Is that really what people mean by it being easier?
In Bluesky you are asked to choose a “Hosting provider” when you sign up… it;'s just that it’s set by default to Bluesky and actually trying to set something else makes the experience of signing in much harder… so actually I feel Bluesky is the one for which the process is harder, if anything.
I can’t even get a direct url to the sign up page of https://bsky.app/ …but I can link https://lemmy.ml/signup
Nobody is being forced to seek an alternative Lemmy instance to whichever they found first. In the same way that nobody in Bluesky has to use Bluesky as their hosting provider or even choose to self host their PDS.
If the intention of the separation were to prevent any interaction from anyone who isn’t an existing Beehaw user they would have closed the sign ups. But they didn’t do that (https://beehaw.org/signup is open).

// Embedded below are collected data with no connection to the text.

Compound & Space group & Method & Remark & Alloy formation enthalpy from the P3m1 parent compounds NiCo$_2$Pd and NiCo$_2$Pt [meV atom⁻¹] \\
\hline
monoclinic Co4 Ni2 Pd1 Pt1 & Pm, #6 & HSE12s & doubtful: it includes the strain energy of another functional's geometry & -59.7 \\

Simulation summary

SiO2/Si(001) graded interface with Ga substituted for Si (2D concentration of 1.69×10¹⁴ atoms per cm²) was studied in DFT (r2SCAN) (remark: an idealized interface; this method failed its lab check), where its ΔE_seg (bulk Si → interface) equals -0.09 eV.
Fm-3m Cs2SnCl6(100) on P4/nmm SnO(001) was studied in r²SCAN+rVV10, where its W_sep equals 0.15 J m⁻², its minimum interfacial distance equals 3.85 angstrom and its interface dipole equals -0.49 eV.
Within r²SCAN with HSE06 band edges, Si(100) contacted by Zr2Si, with interfacial W (remark: this method failed its lab check) is found to have an n-type Schottky barrier of 0.29 eV and a p-type Schottky barrier of 0.83 eV.
Within r²SCAN+rVV10, P63/mmc CrSb(0001) on R-3m UO2F2(0001) (remark: this method failed a lab check: work of separation) is found to have a W_sep of 1.74 J m⁻².
InGaAs2(110) contacted by RhTe was studied in DFT (r2SCAN), where its interface energy equals 0.41 J m⁻².
Within r²SCAN+rVV10, cubic ScSe(100) on an orthorhombic Gd3NbO7(010) substrate is found to have a minimum interfacial distance of 1.93 angstrom and an interface dipole of -0.03 eV.
Si0.5Ge0.5 on (111) Si with Se substitution for either Ge or Si at the interface (2D concentration of 1.95×10¹⁴ atoms per cm²) was studied in hybrid DFT (HSE06) (remark: the alloy is an ordered stand-in), where its ΔE_seg (bulk Si → interface) equals 0.00 eV, its interfacial segregation energy relative to bulk Si0.5Ge0.5 equals 0.00 eV and its partitioning energy (bulk Si0.5Ge0.5 minus bulk Si) equals 0.01 eV.
cubic LaSe(100) on an orthorhombic perovskite BaTiO3(100) substrate was studied in r²SCAN+rVV10, where its minimum interfacial distance equals 2.45 angstrom and its interface dipole equals -1.90 eV.
phosphorus replacing germanium or silicon at the interface of Si0.5Ge0.5 grown on (001)-oriented germanium (2D concentration of 1.55×10¹⁴ atoms per cm²) was studied in hybrid DFT (HSE06) (remark: the alloy is an ordered stand-in), where its substitutional impurity energy in the bulk of the germanium, referenced to the principal interfacial site equals 0.21 eV, its E(Si site, 2nd Si0.5Ge0.5 atomic layer) − E(main interface site) equals 0.07 eV, its E(Ge site, 2nd Si0.5Ge0.5 atomic layer) − E(main interface site) equals 0.00 eV and its site energy when replacing germanium in the interior of Si0.5Ge0.5, with the main interface site taken as zero equals -0.06 eV.
Ag alloyed with Ge (T = 700 K) was studied in DFT (r2SCAN), where its grain boundary segregation free energy equals -0.227 eV, its GB segregation energy at the energetically preferred site equals -0.431 eV and its solute misfit volume equals 0.090 Å3.
W3Ru on amorphous SiO2 was studied in r²SCAN with HSE06 band edges (remark: a learned potential made the glass; doubtful), where its p-type Schottky barrier equals 4.987 eV.
Within r²SCAN with HSE06 band edges, Al2O3 with an AlW overlayer (remark: a learned potential made the glass; doubtful) is found to have a p-type Schottky barrier of 4.643 eV.
YAu on c-BN(001) was studied in r²SCAN with HSE06 band edges (remark: this method failed its lab check), where its n-type Schottky barrier equals 3.20 eV and its p-type Schottky barrier equals 2.58 eV.
two-layer TaNi2S3 was studied in r²SCAN+rVV10, where its out-of-plane interlayer stiffness equals 69.1 GPa/nm, its interlayer shear stiffness equals 16.8 GPa/nm and its vertical gap between the layers' outermost atomic centres equals 2.694 angstrom.
Within r²SCAN with HSE06 band edges, ZrO2 with a largely disordered PbTi overlayer (remark: a learned potential made the glass; doubtful) is found to have a p-type Schottky barrier of 4.096 eV.
CuPd(110) on B-ended W2B(001) (CuAl2 structure) was studied in r²SCAN+rVV10, where its W_sep equals 3.76 J m⁻², its adhesion work (no more than twice the surface energy of the metal) equals 3.76 J m⁻², its θc equals 22 deg and its interfacial spacing d equals 1.59 angstrom.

The reason of Beehaw’s defederation has more to do with moderation hurdles, and how they don’t trust content coming from other instances, see Beehaws own statement about this: https://docs.beehaw.org/docs/important-questions-decisions-and-reflections/on-defederation/
Like I said: the way the federation works, it’s a moderation nightmare to be fully open. Not because as an instance host you wanna hide the content you have in your instance from the wider public, but because you have to deal with (host, mirror, cache and display along with your own content) content that is coming from a different instance which might not share your same moderation strategy.
Both are reasonable asks. If a community wants to control who is allowed to access, there should be moderation tools that limit interaction to anyone who’s not been approved. However, this is a different thing from straight-up disallowing in your instance access to all users that happen to have registered their account in a particular instance. I don’t see why the identity/account provider cannot be separate from the access management and content moderation.
In fact, I feel that it would make access control EASIER for Beehaw if all new accounts actually were accounts from other instances, because that would let them audit the person applying for access in a more reliable way than they do currently in their signup form (https://beehaw.org/signup ). They would be able to check the post/comment history of the user, how many years has it been an active member, etc. before deciding if the user should be allowed to post content in their instance, and it would be protecting them from malicious actors / bots that might be pretending to be someone else. It would also potentially allow to use tools to check automatically the user for common bad patterns, which could potentially minimize a lot the human work in moderation and make the process much faster and convenient also for the person applying, so I feel this is a Win-Win if anything, not an “X has priority over Y”.
I think granular access control for communities and some other things that are coming will help when it comes to moderation tools. But it still cannot avoid having to deal with all the content from other instances in the federation, since that’s something fundamental in how activitypub works. There would need to be a new separate protocol for decentralizing the user identity between instances that don’t federate their content. Maybe something like OpenID.